An archival photo of the Rex Hotel in Welland, Ont., a family-run Italian restaurant established in 1915.

There is a tendency for Canadian food to be defined through English or French dishes, Peyton says, but in her view the foods that define us now are adaptations of food from other parts of the world that have shifted to our tastes. “I’d say that a butter chicken roti — an amazing amalgamation of Caribbean and Indian influences — is a much more iconic Toronto dish than peameal bacon, for example.”

"Where We Ate," by Gabby Peyton, Appetite by Random House, 312 pages, $36.

Here, Peyton shares some favourite finds from researching her book (alongside some gems she couldn’t fit in), so you can delve into a few of Canada’s more unexpected foodie scenes and spots.

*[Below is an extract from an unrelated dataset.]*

First-principles data

In experiments on Mn3Ge (D0_22, I4/mmm), the saturation moment per atom is 0.23 μB (298 K, composition Mn3.4Ge). When cubic Heusler Mn3Ge (space group Fm-3m) is calculated with AM05 (remark: doubtful), the magnetization M is 0.27 μB per atom. In the lab, GeTe (R3m) shows a shear modulus of 23.4 GPa (ultrasonic pulse-echo time of flight) and a Young's modulus of 58.5 GPa (rhombohedral, ceramic, 300 K, derived from ultrasonic sound velocities). We ran PBE on α-germanium monotelluride (space group R3m, no. 160) and found that its G$_{Hill}$ is 22.71 GPa, its modulus of elasticity (Hill average) is 54.96 GPa, its C$_{11}$ is 86.00 GPa, its C$_{12}$ is 17.93 GPa and its C$_{13}$ is 17.58 GPa. As measured, PtGe (Pnma) has a = 5.732, b = 3.701, c = 6.088 Å (diffraction, on the paper's own axes). When MnP-type platinum monogermanide (-1% uniaxial deformation along [010]) is calculated with PBE, the length of lattice vector a is 5.854 Å, the unit-cell edge length b is 3.706 Å, the c-axis length is 6.207 Å, the theoretical density is 13.21 g cm⁻³, the average distance from each atom to its closest neighbor is 2.514 Å and the minimum first-shell distance around Pt is 2.514 Å. We ran LDA on cubic As$_4$Sn$_3$ (space group P$\bar{4}$3m, no. 215) and found that its volume is 26.2 Å³ per atom. We ran PBE on Mn2V4Si5 (space group Ibam) and found that its volume is 13.1 Å³ per atom. When cubic BiCo$_2$Ti (space group Fm$\bar{3}$m, no. 225) (at the lattice parameters of TiCo$_2$Sn) is calculated with PBEsol, the near-Fermi-level density of states (DOS, window half-width ≈ 0.2 eV) is 1.208 states/eV per atom, the average v$_F$ is 1.693 10⁵ m/s, the largest atomic spin magnetic moment is 0.002 μ_B and the spin polarization near the Fermi level is -52.94 %. When hexagonal GePdW (space group P$\bar{6}$2m, no. 189) is calculated with PBEsol, the near-Fermi-level density of states (DOS, window half-width ≈ 0.2 eV) is 0.694 states/eV per atom. When tetragonal Hf$_2$N$_5$Nb$_2$Zr (space group I4mm, no. 107) ((100) in-plane biaxial strain of +1.6%) is calculated with PBE, the c-axis length is 22.97 Å, the theoretical density is 10.03 g cm⁻³, the average distance from each atom to its closest neighbor is 2.247 Å, the minimum first-shell distance around N is 2.230 Å, the largest N–ligand distance in the first coordination shell is 2.396 Å and the relative change in the (100) interplanar spacing is -1.107 %. When trigonal ordered Sc$_{0.5}$Al$_{0.5}$N (space group P3m1, no. 156) (under 5 GPa pressure) is calculated with PBE0, the computed min. direct gap is 5.466 eV. We ran r2SCAN on trigonal F$_6$FeMgSr (space group P$\bar{3}$1c, no. 163) and found that its largest atomic spin magnetic moment is 3.700 μ_B. When monoclinic HfO$_8$Ti$_2$V (space group Pm, no. 6) is calculated with BLYP (remark: doubtful: the gap is so narrow that the bands may be inverted), the average electron effective mass is 1.45 m₀. We ran PBEsol on trigonal CoO$_2$Zn (space group P3m1, no. 156) (remark: not the ground state) and found that its average v$_F$ is 1.033 10⁵ m/s and its largest atomic spin magnetic moment is 2.462 μ_B. When rhombohedral MgO$_6$ZnZr$_2$ (space group R3, no. 146) is calculated with PBE (remark: doubtful), the E$_{form}$ is -2.82 eV/atom. We ran PBEsol on TiSiO4 (space group Pmma) (remark: doubtful) and found that its directionally averaged hole effective mass (harmonic mean) is 1.273 m₀. We ran PBEsol on orthorhombic ordered Si$_{1.5}$Ge$_{0.5}$C (space group Imm2, no. 44) and found that its volume is 13.0 Å³ per atom. We ran HSE06@PBE on monoclinic As$_2$CdMgO$_7$ (space group C2, no. 5) (at the lattice parameters of MgZnAs$_2$O$_7$) and found that its computed energy gap is 4.11 eV. We ran PBE on orthorhombic KO$_6$ScSn$_2$ (space group Pmm2, no. 25) ((010) in-plane biaxial strain of -1.5%) and found that its volume is 13.8 Å³ per atom. When monoclinic ordered Ta$_{0.5}$Nb$_{0.5}$N (space group P2/m, no. 10) (under 3 GPa pressure) is calculated with LDA, the largest Nb–ligand distance in the first coordination shell is 2.218 Å and the change in cell volume is -0.823 %. We ran MACE-MPA-0 (machine-learned potential) on Nb2Zr2TiN5 (space group R-3m) and found that its volume is 11.2 Å³ per atom. We ran optB88-vdW on rhombohedral F$_4$PbSr (space group R$\bar{3}$m, no. 166) and found that its bulk modulus K is 79 GPa. Measurements on In0.5Ga0.5P (alloy, F-43m) find a band gap of 1.9 eV (298 K, direct, random alloy (disordered Ga/In)). When CuAu-type In$_{0.5}$Ga$_{0.5}$P is calculated with GW (G₀W₀@PBEsol), the computed energy gap is 1.51 eV. We ran r2SCAN on a sheet of Ga4TeSeS2 and found that its length of lattice vector a is 3.768 Å, its unit-cell edge length b is 6.502 Å, its average distance from each atom to its closest neighbor is 2.430 Å, its geometric thickness (center to center of the outermost atoms) is 4.851 Å, its minimum first-shell distance around Ga is 2.384 Å and its largest Ga–ligand distance in the first coordination shell is 2.616 Å. When monoclinic AlN$_3$ScY (space group C2/m, no. 12) is calculated with PBEsol (remark: doubtful: it includes the strain energy of another functional's geometry), the E$_{form}$ is -1.66 eV/atom. As measured, TlI (Pm-3m) has a volume of 36.99 Å³/atom (diffraction). When cubic thallium(I) iodide (space group F$\bar{4}$3m, no. 216) is calculated with rev-vdW-DF2, the volume is 59.9 Å³ per atom. When tetragonal AsBaPPd$_2$ (space group P4mm, no. 99) is calculated with PBEsol, the computed energy gap is 0.00 eV. Experimentally, unstrained BN (hexagonal, AA' stacking, P63/mmc) has a highest zone-centre phonon of 1366 cm⁻¹ (Raman spectroscopy). When BN (space group Fmm2) (-3% uniaxial strain along [001]) is calculated with LDA (remark: without LO-TO splitting), the maximum zone-center phonon frequency (no LO-TO splitting) is 1497 cm-1. When monoclinic GeN$_4$Si$_2$ (space group Pm, no. 6) (under 3 GPa pressure) is calculated with PBEsol, the computed energy gap is 3.79 eV. We ran Stillinger-Weber (force field) on monoclinic ordered ZnS$_{0.25}$Se$_{0.75}$ (space group Pm, no. 6) and found that its energy measured from that of the Cm ordering with an unlike-pair fraction of 42% is 1.054 meV/atom. When rhombohedral CdPbSSe (space group R3m, no. 160) (under 1 GPa pressure) is calculated with PBEsol, the lowest optical phonon frequency at Γ (imaginary shown as negative) is 67.96 cm-1. When cubic CrRh$_3$ (space group Pm$\bar{3}$m, no. 221) is calculated with PBEsol, the E$_{form}$ is -0.12 eV/atom. When a 2D form of AlGaP$_2$S$_6$ is calculated with PBEsol, the CBM depth below vacuum is 3.69 eV. We ran LDA on a 2D form of GaIn$_2$S$_9$Sb$_3$ (remark: doubtful) and found that its E$_{vac}$ − E$_{VBM}$ is 5.66 eV.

Italian food in Niagara region, Ont.

“An influx of Italians to the Niagara region, who came to build the Welland Canal more than a century ago, led to a wealth of Italian eateries. You’ve got places like the Rex Hotel in Welland, which started as an ice cream shop in 1915, then went on to become an Italian restaurant. It was one of the first places in Canada to serve pizza as anti-Italian sentiment in Canada shifted. Although the restaurant was originally called the Napoli and (the name) was changed during the Second World War because of racism that Italian-Canadians faced at that time.”

Filipino fare in Winnipeg

”When Filipino fast-food chain Jollibee opened their first Canadian restaurant, they sited it in Winnipeg because since the ’80s there has been a huge number of Filipino immigrants moving to the city and spurring the growth of a dynamic food scene. Grassmere Family Restaurant, in West St. Paul just north of the city, was taken over by a Filipino family in 2004 and has recently become a hip, Instagram-friendly brunch spot, thanks to the family’s sons adding dishes such as bright purple ube pancakes and tocino fries with sweet pork, pico de gallo and garlic sour cream, topped with an egg. Winnipeg hosts the Manitoba Filipino Street Festival each June, too, so it’s a great destination to explore this new influence on Canadian food.”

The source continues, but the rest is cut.